Wade, of course, struggled mightily in Game 3, going scoreless in the first half and finishing with just five points. He bounced back from that game with 30 points in Game 4 but saved the best for the Heat’s close-out game.
James wasn’t bad either, finishing with 28 points on 12 of 23 from the field to go along with seven assists and six rebounds. The reigning MVP, James was voted to his fifth All-NBA First Team before Thursday’s game.
“These guys played at such a high level that I don’t know if anyone can beat them,” Pacers coach Frank Vogel said.
Once seemingly on the brink of melting down in this series, the Heat finished off the Pacers with three consecutive victories, including two that came here in Indiana in front of a rowdy fans.
Those fans, clad in mustard-yellow “Gold Swagger” shirts, were frothing at the mouth at the beginning of Game 6. By the end, they could only clap in appreciation for their gritty team.

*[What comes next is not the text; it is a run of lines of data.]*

r2SCAN predicts that the (010) surface plane of rubidium carbodiimide (Rb2CN2) (C2/m) has a surface energy γ of 0.22 J/m².

r2SCAN predicts that the AlCo2Fe2 (11-20) surface (R-3m) has a surface energy γ of 2.44 J/m².

r2SCAN gives the (112) surface of Th3Si4 (Immm) a surface energy γ of 1.09 J/m².

r2SCAN gives the Co6Si2B (11-20) surface (P-62m) a surface energy γ of 2.33 J/m².

r2SCAN predicts that the PtMn3Ti4 (001) surface (Pmmm) has a surface energy γ of 1.84 J/m².

r2SCAN predicts that the (111) surface of MnIr5 (P2/m) has a surface energy γ of 2.37 J/m².

r2SCAN predicts that the (211) surface of V8Cr (I4/mmm) has a surface energy γ of 2.72 J/m².

r2SCAN predicts that the Pt2Ba5O9 (11-21) surface (P321) (remark: may be polar) has a surface energy γ of 0.99 J/m².

r2SCAN predicts that the WMgYNaO6 (001) surface (P21) has a surface energy γ of 0.90 J/m².

r2SCAN gives the Pd3Mn2 (131) surface (Cmcm) a surface energy γ of 1.66 J/m².

r2SCAN predicts that the Fe3YBa2O8 (100) surface (P4/mmm) has a surface energy γ of 1.07 J/m².

r2SCAN predicts that the Fe3VSi2 (11-20) surface (P-3m1) has a surface energy γ of 2.13 J/m².

r2SCAN predicts that the CaLiP (010) surface (Pnma) has a surface energy γ of 0.90 J/m².

r2SCAN+rVV10 gives the Ge3Te2Se (10-13) surface (P-3m1) (remark: perhaps lowered by a distortion) a surface energy γ of 0.35 J/m².

r2SCAN+rVV10 predicts that the (001) surface of SbPS4 (P-1) has a surface energy γ of 0.12 J/m².

r2SCAN predicts that the Au8Rh (110) surface (I4/mmm) has a surface energy γ of 1.07 J/m².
Task: estimate the BLYP result for a Mn atom occupying a Ta lattice site in cubic double perovskite TaAlSr2O6 (substitution level 1/4) (remark: doubtful: it includes the strain energy of another functional's geometry).
Answer: substitution energy 6.31 eV

Q: What does DFT (PBEsol) give for the (100) surface of TiSi2C3 in Imm2 (9.4 Å film)?
A: The E_surf is 2.28 J m⁻².

Q: What does DFT (PBEsol) give for a (100) slab of Rh5Ta4 (~8 Å thick ({110} of the parent cubic lattice), outermost Rh replaced by Co)?
A: The ⟨dNN⟩ is 2.492 angstrom, the vertical height h between the lowest and highest atoms is 7.009 angstrom and the first-neighbor distance from a substitutional site to the film's host atoms is 2.427 angstrom.

Task: estimate the DFT (r2SCAN) result for a Zr atom occupying a Hf lattice site (site 1 of 2) in tetragonal Pd12Hf3Ca in P4/mmm (substitution level 1/6).
Answer: lattice parameter along the a axis 4.002 angstrom, c-axis length 16.10 angstrom, ⟨dNN⟩ (dopant site, 12-fold coordination) 2.820 angstrom and volumetric strain based on volume per atom 0.179 %

Q: What does DFT (r2SCAN) give for the (110) tetragonal Ni2PdFeMn2 surface in P4mm (3.9 Å thick)?
A: The magnetic moment per atom is 2.25 μB per atom.

Q: What does WC give for the (11-20) rhombohedral La3P2 surface in R-3m (6.2 Å thick)?
A: The WF is 2.34 eV.

Q: What does r2SCAN+SOC give for a Ta atom occupying a Nb lattice site in cubic InNb3 in Pm-3n (substitution level 1/24)?
A: The substitution energy is 0.09 eV.

Q: What does hybrid DFT (HSE06) give for a Li atom occupying a Co lattice site in A15 CoV3 (substitution level 1/8)?
A: The substitution energy is 2.42 eV.

Task: estimate the PBEsol+DMFT result for an Al atom occupying a Co lattice site (next to 4 Co and 8 Ir) in orthorhombic Co3Ir5 in Cmmm (substitution level 1/12).
Answer: highest long-lived on-site d-electron moment in the paramagnetic (PM) phase 0.795 μB and largest instantaneous d-shell magnetic moment 1.644 μB

Task: estimate the DFT (PBEsol) result for a W atom occupying a Pd lattice site in orthorhombic Pd2B in Pnnm (substitution level 1/16).
Answer: substitution energy 2.10 eV

Q: What does hybrid DFT (HSE06) give for the (110) tetragonal IrRuO4 surface in I41md (6.7 Å thick)?
A: The DOS within ~0.2 eV of EF is 0.392 states/eV per atom.

Q: What does hybrid DFT (HSE06) give for the (100) orthorhombic Al2AuTi3 surface in Cmmm (5.8 Å thick)?
A: The theoretical Eg is 0.00 eV.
First-principles data

tetragonal WO3 (P4/ncc), under uniaxial strain of -1.5% in the [001] direction by DFT-PBEsol => uniaxial tensile stress (negative in compression) -3.393 GPa
Ru2Ni3Al3Si2 (Amm2), +3% isotropic strain within the (001) plane by r2SCAN+rVV10+SOC => mean atomic volume 12.3 Å^3/atom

Calculated properties

PET-OMat-S+D3(BJ) (machine-learned potential) predicts that S$_3$Se$_3$Sn$_2$Ti in R3, rhombohedral (-2% uniaxial strain along [11-20]) has a strain energy per atom of 2.510 meV per atom and an applied uniaxial stress (σ > 0 for tension) of -1.792 GPa.

GAM predicts that Ge$_2$MnNiSr in I$\bar{4}$m2, tetragonal (-1% biaxial strain in the (110) plane) (remark: doubtful) has a strain energy per atom of 1.894 meV per atom and an average in-plane stress (tensile positive) of -1.239 GPa.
First-principles data

Crystal & Symmetry & System & measured & Method & Remark & Calculated band gap [eV] \\
\hline
C & Fd-3m & - & band gap = 5.5 eV (diamond, 300 K) & DFT (r2SCAN) & - & 4.3 \\
tetragonal CuPdPtHf & I$\bar{4}$m2, No. 119 & (100) slab, 5.9 Å slab & - & DFT (PBEsol) & - & 0.0 \\
monoclinic WCl$_4$ & C2/m, No. 12 & - & - & r2SCAN+rVV10 & - & 0.4 \\
orthorhombic Pd$_2$Co & Immm, No. 71 & - & - & PBEsol+SOC & - & 0.0 \\
rhombohedral SnInBr$_3$ & R3c, No. 161 & - & - & hybrid DFT (HSE06) & - & 2.1 \\
orthorhombic AlZn$_2$AgO$_4$ & Fmm2, No. 42 & - & - & hybrid DFT (HSE06) & - & 1.9 \\
monoclinic NbZrI$_6$ & C2/m, No. 12 & - & - & DFT (PBEsol) & - & 0.0 \\
orthorhombic ordered Mg$_{0.5}$Zn$_{0.5}$Te & Pna2$_1$, No. 33 & - & - & DFT (PBEsol) & - & 1.8 \\
orthorhombic SnSi$_3$C & Imm2, No. 44 & (010) slab, 3.8 Å slab & - & hybrid DFT (HSE06) & - & 0.0 \\
MgCuP & P4/nmm & (001) surface, 6.1 Å film & - & DFT (r2SCAN) & - & 0.5 \\
orthorhombic Bi$_3$YO$_4$Se$_2$ & Amm2, No. 38 & - & - & HSE03+SOC & - & 1.3 \\
triclinic NaSO$_4$ & P$\bar{1}$, No. 2 & (001) slab, 5.8 Å slab & - & DFT-LDA & - & 4.3 \\
RbTlIn2I3Cl & Pm & - & - & hybrid DFT (HSE06) & - & 2.7 \\
Zr6C2N & - & (101) film, about 10 Å thick ({301} on the underlying tetragonal axes), with B for the outermost C & - & HSE12s & - & 0.0 \\
tetragonal WCoSr$_2$O$_6$ & - & (100) slab, 11.0 Å slab & - & hybrid DFT (HSE06) & not the ground state & 2.2 \\
LiVSi2O6 & C2/c & - & - & hybrid DFT (HSE06) & - & 3.2 \\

The Heat now awaits the winner of the Eastern Conference semifinals between the Celtics and 76ers. Regardless of the outcome, the Eastern Conference finals will begin on Monday night at AmericanAirlines Arena.
The Heat won Game 6 despite losing the rebounding battle 37-26. It was the first time this series a team won despite being out-rebounded.
With Udonis Haslem watching the game from an Indianapolis hotel room due to his suspension, the Heat’s sharpshooters did just enough to provide support for Wade and James.
Mario Chalmers finished with 15 points, shooting 3 of 4 from three-point range. Mike Miller, barely walking at this point, gutted out his best performance of the postseason. He was 4 of 6 from three-point range for 12 points.
“Mike Miller, he might be the toughest guy on this team to go through what he does physically,” Wade said. “Tonight he hit some big shots for us.”
The Heat led by 10 points entering the fourth quarter after a clutch three-pointer by Chalmers but the Pacers cut Miami’s advantage to five points with eight minutes to play. That’s when Joel Anthony delivered possibly the greatest offensive play of his career.
Fouled by Danny Granger in the act of shooting, Anthony delivered a tough basket inside and converted the and-one free throw to give the Heat an 86-78 lead. The play halted a 9-2 run the Pacers. Anthony finished with five points, three rebounds, two blocks and a steal in 35 minutes.
The Pacers’ final push came with a basket from David West with 3:45 left in the game. It cut the Heat’s lead to eight points but James responded with six points in a row to close out the game.
West led the Pacers 24 points on 10 of 16 shooting. George Hill had 18 points and Granger added 15. The Pacers shot 48.6 percent — a respectable number for this defensive-conscious series — but the Heat was 41 of 76 from the field (53.9 percent).
“That’s really the epitome of what a 2-3 match up should be in the playoffs,” Heat coach Erik Spoelstra said.